**Work required**
Begin at the line below that has "(HSE06) & 22.2 & - \\" and stop after the line that has "TiTaPt2 & P4/mmm". Please restate only those lines, word for word.

Saved entries
When orthorhombic FrKMnF₅ [Pmmm] (+3.6% shear, axes [001] and [100]) is calculated with M05-2X, the largest spin moment on one atom is 3.739 μB. We ran GGA-PBEsol on monoclinic Pd₃RhNi [Cm] and found that its density of states within about 0.2 eV of the Fermi level is 1.638 states/eV per atom, its spin polarisation near the Fermi level is -12.86 % and its largest spin moment on one atom is 0.836 μB. We ran SevenNet-l3i5 (machine-learned potential) on monoclinic Hf₃PtS₆Se₂ [C2/m] (remark: doubtful: it includes the strain energy of another functional's geometry) and found that its energy of formation is -1.17 eV/atom. When monoclinic In₄SiS₄ [Cc] (uniaxial strain ε = +2% along [010]) is calculated with SevenNet-l3i5 (machine-learned potential), the volume is 27.1 Å³/atom.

Computed values

crystal & symmetry & case & method & volume [Å³/atom] & expt. \\
\hline
Ga$_{3}$PtMg$_{2}$ & P6$_{3}$/mmc, #194 & no spin & DFT (r2SCAN) & 16.6 & - \\
Zr2Ti2N3 & Cmmm & - & DFT (r2SCAN) & 12.3 & - \\
YNaCs$_{2}$H$_{3}$F$_{3}$ & R-3m, #166 & - & DFT (r2SCAN) & 20.1 & - \\
TiGaO$_{3}$F & P4/m, #83 & - & DFT (r2SCAN) & 12.7 & - \\
AuPdCu$_{2}$O$_{4}$ & Pnnm, #58 & - & DFT (r2SCAN) & 12.2 & - \\
Sn4Se3S & Pm & - & r2SCAN+rVV10 & 26.6 & - \\
Cu$_{6}$CsO$_{8}$ & Pmmm, #47 & - & DFT (r2SCAN) & 14.7 & - \\
CdCu$_{2}$SiTe$_{2}$Se$_{2}$ & Fmm2, #42 & - & r2SCAN+rVV10 & 24.8 & - \\
NaMo3B8 & C2/m & - & DFT (r2SCAN) & 8.8 & - \\
Mg2HfTiN4 & I-4m2 & - & DFT (r2SCAN) & 10.4 & - \\
K$_{3}$H(CO$_{3}$) & R-3c, #167 & - & r2SCAN+rVV10 & 16.1 & - \\
Cu$_{9}$BaGe$_{4}$ & I4/mcm, #140 & - & DFT (r2SCAN) & 14.7 & volume = 14.91 Å³/atom (diffraction) \\
Zr$_{2}$Ga$_{4}$Sc$_{3}$NaN$_{10}$ & R3m, #160 & - & DFT (r2SCAN) & 11.9 & - \\
AlTaSc$_{2}$C$_{2}$ & P6$_{3}$/mmc, #194 & - & DFT (r2SCAN) & 14.8 & - \\
Hf$_{4}$TlC$_{2}$Bi$_{3}$ & R-3m, #166 & - & DFT (r2SCAN) & 22.1 & - \\
Sn$_{2}$Pt$_{2}$GeTe$_{2}$ & F-43m, #216 & - & r2SCAN+rVV10 & 26.3 & - \\
ordered AgAlSe$_{0.5}$S$_{1.5}$ & C2, #5 & - & hybrid DFT (HSE06) & 22.2 & - \\
Zr5CSb3 & Pnma & - & DFT (r2SCAN) & 28.0 & - \\
MoNbInO$_{7}$ & P2$_{1}$/m, #11 & - & r2SCAN+rVV10 & 13.1 & - \\
Sb$_{2}$O$_{3}$ (antimony trioxide) & Pccn, #56 & - & r2SCAN+rVV10 & 16.3 & volume = 16.56 Å³/atom (diffraction) \\
SnHgCu$_{2}$SeS$_{3}$ & Cm, #8 & - & r2SCAN+rVV10 & 21.8 & - \\
Co$_{8}$AgLi$_{7}$C$_{32}$O$_{32}$ & R3m, #160 & - & DFT (r2SCAN) & 17.2 & - \\
Ga$_{6}$PdLa & P4/mmm, #123 & - & DFT (r2SCAN) & 19.0 & - \\
TiTaPt2 & P4/mmm & no spin & DFT (r2SCAN) & 15.7 & - \\
In$_{2}$Au$_{4}$K & I4/mmm, #139 & - & DFT (r2SCAN) & 21.6 & In2Au4K (I4/mcm): volume = 22.45 Å³/atom (293 K, diffraction) \\
Ni$_{2}$Ge$_{2}$P & P2$_{1}$/m, #11 & - & DFT-PBEsol & 14.3 & - \\
Ir$_{6}$Fe$_{7}$Sb$_{7}$ & R3, #146 & - & DFT (r2SCAN) & 18.8 & - \\
Ir2Te3Se3 & Pmn21 & no spin & r2SCAN+rVV10 & 23.1 & - \\
Ag2In6Ga2As7Te3 & C2 & - & DFT (r2SCAN) & 28.6 & - \\
Ti$_{8}$Hg$_{4}$N$_{7}$ & P-3m1, #164 & - & DFT (r2SCAN) & 12.6 & - \\
Cu$_{15}$B$_{16}$HSe$_{31}$S & P1, #1 & - & r2SCANh & 16.7 & - \\
SbSiN & Pca21 & - & DFT (r2SCAN) & 22.3 & - \\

| crystal | space group | system | functional | result | experiment |
|---|---|---|---|---|---|
| Tl2MgNiAl14F48 | R3m | - | r2SCAN | shear modulus 53 GPa; Young's modulus 129 GPa | - |
| AlNb2O6 | P42/mnm | - | r2SCAN | net magnetic moment 0.00 μB per atom | - |
| WNiB2 | C2/m | - | r2SCAN | net magnetic moment 0.00 μB per atom | - |
| AlAs | P63mc | temperature: 300 | r2SCAN | lattice thermal conductivity along c at 300 K by the Boltzmann equation in r2SCAN 68.09 W/(m K) | AlAs (sphalerite, F-43m): thermal conductivity = 84 W/(m K) (300 K) |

**Your response**
ordered AgAlSe$_{0.5}$S$_{1.5}$ & C2, #5 & - & hybrid DFT (HSE06) & 22.2 & - \\
Zr5CSb3 & Pnma & - & DFT (r2SCAN) & 28.0 & - \\
MoNbInO$_{7}$ & P2$_{1}$/m, #11 & - & r2SCAN+rVV10 & 13.1 & - \\
Sb$_{2}$O$_{3}$ (antimony trioxide) & Pccn, #56 & - & r2SCAN+rVV10 & 16.3 & volume = 16.56 Å³/atom (diffraction) \\
SnHgCu$_{2}$SeS$_{3}$ & Cm, #8 & - & r2SCAN+rVV10 & 21.8 & - \\
Co$_{8}$AgLi$_{7}$C$_{32}$O$_{32}$ & R3m, #160 & - & DFT (r2SCAN) & 17.2 & - \\
Ga$_{6}$PdLa & P4/mmm, #123 & - & DFT (r2SCAN) & 19.0 & - \\
TiTaPt2 & P4/mmm & no spin & DFT (r2SCAN) & 15.7 & - \\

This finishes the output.